It used to be quite easy to answer this question in Europe: central and local governments owned and ran public services and some industries, whilst the private sector owned and ran “commercially valid goods and services. Today, the short answer is, it is very hard to know who owns these entities. There are many reasons for this.

First, as is well known, a privatisation “wave” occurred from the 1980s onwards, first in the UK but later spreading across continental Europe – encouraged by the European Commission Liberalisation Directives – and many services considered public – telecommunications, energy, financial – were sold and transferred to the private sector, under government regulation (Clifton, Comín and Díaz-Fuentes, 2006).

Second, more subtle forms of privatisation occurred; not a wholesale transfer to the private sector, rather, partial movements, as seen in Public Private Partnerships Contracting out (or outsourcing), or Corporatisation (where a government uses a company to deliver services), for instance.

Third, privatisation was found not to be a one-way-street – instances increased of “reverse privatisation” as Hefez and Warner have called it, which could be seen in out- right re-nationalisation or more subtle forms of contracting back in (insourcing, previously outsourced activities in-house).

Fourth, as a response to the 2008 financial crisis, a number of governments in Europe renewed their efforts to further privatisation, giving rise to a new wave of sales.

Privatisation was literally imposed by the so-called Troika most notably in the Hellenic Republic. Changes also occurred in the private sector. Globalisation and financialisation increased foreign ownership of European assets. Foreign ownership was not always necessarily private. This could lead to situations where European assets (originally public or private) were sold to foreign investors (public or private, mean- ing governments). Governments of China, Russia or Sweden were effectively buying critical assets in Europe.

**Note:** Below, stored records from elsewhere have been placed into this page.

{"compound": "In3Ga3Cu6Te8S4", "space_group": "I-4", "method": "ML-r2SCAN meta-GGA", "shear modulus [GPa]": 26.3}
{"compound": "Ti5Cu2", "space_group": "I4/mmm", "method": "ML-r2SCAN meta-GGA", "shear modulus [GPa]": 52}
{"compound": "WFe3P2", "space_group": "Pmn21", "method": "ML-r2SCAN meta-GGA", "shear modulus [GPa]": 118}
{"compound": "Ni6ZnEu", "space_group": "P4/mmm", "method": "ML-r2SCAN meta-GGA", "shear modulus [GPa]": 63}
{"compound": "Mg7Sc8Nb49", "space_group": "P4/mmm", "method": "ML-r2SCAN meta-GGA", "shear modulus [GPa]": 30.3}
{"compound": "Hf2HgPbN", "space_group": "P-6c2", "method": "ML-r2SCAN meta-GGA", "shear modulus [GPa]": 39.4}
{"compound": "KHf6Zr2O3", "space_group": "I4/m", "method": "ML-r2SCAN meta-GGA", "shear modulus [GPa]": 58}
{"compound": "CaIrSn3", "space_group": "I4mm", "method": "ML-r2SCAN meta-GGA", "shear modulus [GPa]": 21.6}
{"compound": "Tm5URu6", "space_group": "P2/c", "method": "ML-r2SCAN meta-GGA", "shear modulus [GPa]": 57}
{"compound": "ScHf5C6", "space_group": "P4/mmm", "method": "ML-r2SCAN meta-GGA", "shear modulus [GPa]": 176}
{"compound": "Y4Sc2In7SnN10", "space_group": "P3m1", "method": "ML-r2SCAN meta-GGA", "shear modulus [GPa]": 52}
{"compound": "Ca9In4N", "space_group": "Cm", "method": "ML-r2SCAN meta-GGA", "shear modulus [GPa]": 18.4}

ML-r²SCAN+rVV10 with HSE06 band edges gives the Fm-3m silver bromide (100)/Fm-3m barium fluoride (110) interface a valence band offset Ev(film) − Ev(substrate) of 3.77 eV. ML-r²SCAN+rVV10 with HSE06 band edges gives the I4/mmm Ca4As2O (001)/Cmcm BaPdS2 (110) interface, fit 2 a valence band offset Ev(film) − Ev(substrate) of 0.69 eV.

Compound  Symmetry  Case  Theory  Remark  Result
Ag5GaSn  C2/c, no. 15  -  ML-r²SCAN  -  bulk modulus 87 GPa
ZnGaCoO4  C2/c  -  ML-r2SCAN+U  -  electron band mass 0.79 mₑ
(102) Fe2RhP surface  I-4, no. 82  -  ML-r²SCAN  -  specific surface energy 1.64 J m⁻²
PbFe2(AsO4)2(OH)2  C2/m  (001) surface, from the bulk band edges  ML-HSE06  -  E_vac − E_VBM 7.83 eV
(100) CsNaAg2Te2 surface  C2/m, no. 12  -  ML-r2SCAN+rVV10  -  E_vac − E_VBM 2.64 eV
a-Tb0.7Hf0.3ON0.43/GaP  -  -  ML-r2SCAN with hybrid band edges  a learned potential made the glass; this method failed a lab check; 4f levels left out  conduction band offset (barrier for electrons) 0.89 eV
(20-1) Ac2MnO4 surface  P21/m, no. 11  -  ML-r²SCAN  -  E_vac − E_VBM 3.30 eV
Li4MgZr3N6  R-3m, no. 166  -  ML-HSE06  -  estimated band-gap energy 2.55 eV
In17Al18SnP36  Pm, no. 6  -  ML-r²SCAN  -  estimated band-gap energy 0.05 eV
RhO2 on SiGe(110)  -  -  ML-r²SCAN  -  interface energy E_int -5.58 J m⁻²
AuIn2(111)–single-layer BiOI interface  -  -  ML-r2SCAN+rVV10 with HSE06 band edges  this method failed a lab check  φ_Bn -0.44 eV
BaSc4Zn5  P4/mmm, no. 123  -  ML-r²SCAN  -  ΔE_f -0.31 eV atom⁻¹
BaY2Au  Cmcm, no. 63  -  ML-r²SCAN  -  estimated band-gap energy 0.00 eV
Ag(110) [Fm-3m]/BaZrO3(100) [Pm-3m] interface  -  -  ML-r2SCAN+rVV10 with HSE06 band edges  this method failed a lab check  φ_Bn 1.31 eV
Sc3AlB2Mo7O24  R-3, no. 148  -  ML-r2SCAN+U  -  modulus of elasticity in shear 100 GPa
Sc3CuIn  Cmcm, no. 63  -  ML-r²SCAN  -  modulus of elasticity in shear 40.0 GPa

Whether a government or private enterprise should directly own and control an activity is at the heart of politics.

Complexity and change therefore characterises the ongoing question of who owns Europe. A large public sector remains, and the public-private balance is organised differently across countries and sectors. There are, of course, some attempts to answer this question, all of which are partial and incomplete. The OECD and EUROSTAT provide some data on ownership of select sectors, whilst ORBIS provides data on ownership of private sectors and public assets which have been corporatised. However, it is a daunting task to combine these datasets for an overall picture. A recent initiative by the European Commission has attempted to do just this – unfortunately, the focus was only on public assets, ignoring the equally important question of who owns private assets.

Given this complexity and the importance of the issue, the call is to work towards a user-friendly, open access database which would allow citizens to view and comprehend who owns the different providers of goods and services upon which the quality of their life so clearly depends. The European Commission recently commissioned a study on the public side of this question – this call asks for this work to be extended to the private side so citizens have a clear view of who owns Europe.